#### [EXERCISE]
According to the passage shown, which section of the article provides for the apportionment that the adjustments to a corporation's taxable income must precede?

#### [PASSAGE SHOWN]
+ + + +

Be it enacted by the Legislature of West Virginia:
That section six, article twenty-four, chapter eleven of the
code of West Virginia, one thousand nine hundred thirty-one, as
amended, be amended and reenacted to read as follows:
ARTICLE 24. CORPORATION NET INCOME TAX.
§11-24-6. Adjustments in determining West Virginia taxable
income.
(a)
General.
-- In determining West Virginia taxable income
of a corporation, its taxable income as defined for federal
income tax purposes shall be adjusted and determined before the
apportionment provided by section seven of this article, by the
items specified in this section.
(b)
Adjustments increasing federal taxable income.

+ + + +

#### [EXERCISE DATA]

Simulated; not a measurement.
{"formula": "Ag2AuSn", "space_group": "I-4m2", "property": "relaxed structure and formation energy", "method": {"name": "r²SCAN", "program": "dft", "known_error": "On alloys and other crystals with few anions or none in our tests, it missed measured formation enthalpies by 0.05 eV per atom and volumes by 1.5% on average. Its competing phases and elements may have used any of our builds. Put on one zero, their energies agreed within 0.13 meV per atom in nine of ten, but about one magnetic run in fifty ended in another state."}, "notes": ["The values with spin–orbit coupling rest on a further run, with no atom moved. All the others leave it out.", "The hull is built from a list of measured and predicted phases of these elements, in the same method. Most of those were relaxed by a learned potential and then loosely by DFT, which in a few left the potential's cell as it was.", "In our tests the cohesive energies of 22 transition metals missed by 0.4 eV per atom on average, and a compound carries its elements' errors in proportion.", "The states at the Fermi level are averaged over about 0.1 eV.", "A label such as Ag1 counts that element's sites, in the structure's order.", "The formation energy is relative to fcc Ag, fcc Au and grey Sn.", "Our list of phases has no other structure of this formula, so none was compared.", "r²SCAN puts grey tin, the reference for Sn, about 0.1 eV per atom too far below white tin, the metal (against the real difference in Mehl et al., arXiv:2010.07168). So a metal's formation energy can be about 0.1 eV too high for each Sn atom, as our fit to measured intermetallics also finds, with a wide scatter. That changes its energy above the hull only where elemental Sn is a competing phase."], "structure": {"cell": {"a": 4.37, "c": 7.936}, "sites": [["Ag", "2a", 0, 0, 0], ["Ag", "2c", 0, 0.5, 0.25], ["Au", "2b", 0, 0, 0.5], ["Sn", "2d", 0, 0.5, 0.75]], "relaxed_in": "r²SCAN", "before_relaxation": {"source": "a calculated one from the Alexandria database", "space_group": "I-4m2", "cell": {"a": 4.424, "c": 8.001}, "sites": [["Ag", "2a", 0, 0, 0], ["Ag", "2c", 0, 0.5, 0.25], ["Au", "2b", 0, 0, 0.5], ["Sn", "2d", 0, 0.5, 0.75]]}}, "values": {"formation_energy_eV_per_atom": -0.012, "energy_above_hull_meV_per_atom": 57, "cohesive_energy_eV_per_atom": 3.12, "band_gap_eV": 0.0, "states_at_fermi_level_per_eV_per_atom": 0.2, "unenhanced_sommerfeld_coefficient_mJ_per_K2_per_mol_of_atoms": 0.48, "density_g_per_cm3": 11.65, "volume_Å3_per_atom": 18.94, "magnetic_order": "none", "formation_energy_with_spin_orbit_eV_per_atom": -0.009, "band_gap_with_spin_orbit_eV": 0.0, "states_at_fermi_level_with_spin_orbit_per_eV_per_atom": 0.21, "dimensions_of_bonding": 3, "is_polar": false, "nearest_neighbours_Å": {"Ag–Ag": 2.95, "Ag–Au": 2.95, "Ag–Sn": 2.95}, "neighbours": {"Ag1": "4 Ag at 2.95 Å, 4 Sn at 2.95 Å and 4 Au at 3.09 Å [cuboctahedron]", "Ag2": "4 Ag at 2.95 Å, 4 Au at 2.95 Å and 4 Sn at 3.09 Å [cuboctahedron]", "Au": "8 Ag (4 at 2.95 and 4 at 3.09 Å) and 4 Sn at 2.95 Å [cuboctahedron]", "Sn": "8 Ag (4 at 2.95 and 4 at 3.09 Å) and 4 Au at 2.95 Å [cuboctahedron]"}, "lowest_mixture_of_other_formulas": [{"formula": "Ag8Au", "space_group": "I4/mmm", "share_of_atoms": 0.45, "formation_energy_eV_per_atom": -0.03, "structure_is_from": "Alexandria"}, {"formula": "Au2Sn3", "space_group": "Pnma", "share_of_atoms": 0.417, "formation_energy_eV_per_atom": -0.115, "structure_is_from": "our own calculations"}, {"formula": "Ag3Au", "space_group": "Pm-3m", "share_of_atoms": 0.133, "formation_energy_eV_per_atom": -0.059, "structure_is_from": "the Materials Project"}], "energy_above_that_mixture_meV_per_atom": 57}, "notes_on_the_results": {"notes": ["DFT reaches this structure both by itself and after a learned potential has taken the relaxation's first steps. No distortion of lower symmetry was looked for, except any that an order of spins or orbitals brings, so the crystal may be unstable against one.", "No lower state came from starting with parallel spins."]}, "run_times": {"relaxation_and_ground_state": ["The learned potential PET-MAD, first guess at the structure, which DFT may not use (4 atoms): 15 s on 4 vCPUs (AMD EPYC).", "r²SCAN single point, 5 runs (4 atoms): from 6 s (5×5×5 k-mesh, spin-polarised) to 12 s (432 k-points, spin-polarised, light settings) on 4 vCPUs (AMD EPYC), summing to 42 s.", "r²SCAN relaxation, 3 runs (4 atoms): from 8 s (200 k-points, 4 steps) to 16 s (600 k-points, 6 steps) on 4 vCPUs (AMD EPYC), summing to 36 s.", "r²SCAN relaxation (4 atoms, 15×15×15 k-mesh, 5 steps): 15 s on 16 vCPUs (AMD EPYC).", "r²SCAN single point with band energies (4 atoms, 600 k-points, bands at 307 k-points): 20 s on 4 vCPUs (AMD EPYC).", "r²SCAN single point with density of states (4 atoms, 2,025 k-points): 19 s on 4 vCPUs (AMD EPYC).", "r²SCAN+SOC single point with density of states (4 atoms, 2,025 k-points): 26 s on 16 vCPUs (AMD EPYC).", "Together these used 20 vCPU-minutes."]}}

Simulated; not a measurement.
{"formula": "Zn2MoO4(SeO3)", "space_group": "P2_1", "property": "relaxed structure and ground state", "method": {"name": "SCAN", "program": "VASP 6.6.1", "in_general": "The crystal is relaxed with density functional theory in VASP, a plane-wave PAW code, using SCAN, a meta-GGA functional, with spin. DFT starts from a learned potential's guess (PET-MAD or PET-OMat) where that lies near the starting structure, and from the starting structure too where the guess goes far. A few collinear magnetic orders are tried wherever a moment survives, and the relaxation keeps the starting symmetry unless such an order lowers it. All this is at 0 K, for perfectly ordered crystals, without zero-point energy, spin–orbit coupling, a Hubbard U or long-range dispersion forces. VASP gives the energies, forces and stresses, and our own optimiser moves the atoms and the cell, with the stress corrected for the finite cutoff."}, "values": {"volume_Å3_per_atom": 13.77, "density_g_per_cm3": 4.58, "formation_energy_eV_per_atom": -1.631, "band_gap_eV": 4.11, "least_direct_gap_eV": 4.11, "magnetic_order": "none"}, "structure": {"cell": {"a": 5.138, "b": 8.274, "c": 7.211, "beta": 98.71}, "sites": [["Zn", "2a", 0.0322, 0, 0.2726], ["Zn", "2a", 0.4401, 0.1777, 0.986], ["Mo", "2a", 0.4286, 0.6655, 0.4838], ["Se", "2a", 0.0386, 0.8797, 0.8841], ["O", "2a", 0.1667, 0.3435, 0.9512], ["O", "2a", 0.2046, 0.6994, 0.8776], ["O", "2a", 0.2237, 0.5128, 0.552], ["O", "2a", 0.2512, 0.8467, 0.4505], ["O", "2a", 0.2601, 0.9777, 0.0495], ["O", "2a", 0.2923, 0.1884, 0.3381], ["O", "2a", 0.4779, 0.1095, 0.7332]], "relaxed_in": "SCAN", "starting_structure": "a measured one from the Crystallography Open Database", "before_relaxation": {"space_group": "P2_1", "cell": {"a": 5.181, "b": 8.324, "c": 7.154, "beta": 98.41}, "sites": [["Zn", "2a", 0.0326, 0, 0.2727], ["Zn", "2a", 0.4387, 0.1808, 0.9939], ["Mo", "2a", 0.4259, 0.6681, 0.4849], ["Se", "2a", 0.0429, 0.8792, 0.8822], ["O", "2a", 0.1622, 0.3446, 0.9532], ["O", "2a", 0.2018, 0.6987, 0.8757], ["O", "2a", 0.2207, 0.5145, 0.5447], ["O", "2a", 0.2507, 0.8475, 0.4551], ["O", "2a", 0.2667, 0.9731, 0.0444], ["O", "2a", 0.304, 0.1872, 0.3297], ["O", "2a", 0.4735, 0.1173, 0.7305]]}}, "measured": ["Measured at 293 K: a = 5.181 Å, b = 8.324 Å, c = 7.154 Å and β = 98.41° (Nguyen et al., Inorganic Chemistry, 2011; COD 4325286). The relaxed volume is 0.7% smaller. In the measured cell, the relaxed fractional coordinates put every atom within 0.10 Å of its measured place."], "notes_on_the_results": {"notes": ["Relaxed Zn₂MoO₄(SeO₃): space group P2_1, 22 atoms in the primitive cell, 13.77 Å³ per atom, 4.58 g/cm³", "Neighbours: Zn1 has 6 O at 1.96 to 2.23 Å [ZnO₆ octahedron, uneven bonds, angles 69 to 107°]. Zn2 has 5 O (3 at 1.95, 1 at 1.98 and 1 at 2.76 Å) [1 more O at 2.95 Å]. Mo has 4 O at 1.75 to 1.78 Å [MoO₄ tetrahedron]. Se has 3 O (2 at 1.72 and 1 at 1.73 Å) [SeO₃ trigonal pyramid]. O1 and O2 have 1 Se at 1.72 to 1.73 Å and 2 Zn (1 at 1.95 and 1 at 2.20 to 2.23 Å). O3, O4 and O7 have 1 Mo at 1.75 to 1.77 Å and 1 Zn at 1.95 to 2.02 Å (Mo–O–Zn 135 to 148°). O5 has 1 Se at 1.72 Å and 2 Zn at 1.98 and 2.14 Å. O6 has 1 Mo at 1.78 Å and 2 Zn at 2.06 and 2.76 Å. The shortest Zn–Mo distance is 3.34 Å and Zn–Zn 3.48 Å.", "Formation energy: −1.631 eV per atom, from hcp Zn (space group P6_3/mmc), bcc Mo (space group Im-3m), trigonal Se (space group P3_121) and O₂ molecules.", "Magnetism: no moments survive from a start with parallel spins.", "Band gap (SCAN): 4.11 eV, direct, at Γ."]}, "run_times": {"this_calculation": ["The learned potential PET-MAD, first guess at the structure, which DFT may not use (22 atoms): 18 s on 4 vCPUs (AMD EPYC).", "VASP, SCAN single point (22 atoms, 20 k-points, spin-polarised, light settings): 11 min on 4 vCPUs (AMD EPYC).", "VASP, SCAN single point (22 atoms, 72 k-points): 4.9 min on 16 vCPUs (AMD EPYC).", "The learned potential PET-OMat, finite-difference Hessian to precondition DFT's relaxation (22 atoms): 11 s on 4 vCPUs (AMD EPYC).", "VASP, SCAN relaxation (22 atoms, 20 k-points, 6 steps): 14 min on 16 vCPUs (AMD EPYC).", "VASP, SCAN single point with band energies (22 atoms, 36 k-points, bands at 105 k-points): 18 min on 16 vCPUs (Intel Xeon).", "Together these used 10 vCPU-hours."]}}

+ + + +

#### [EXERCISE RESPONSE]
Section seven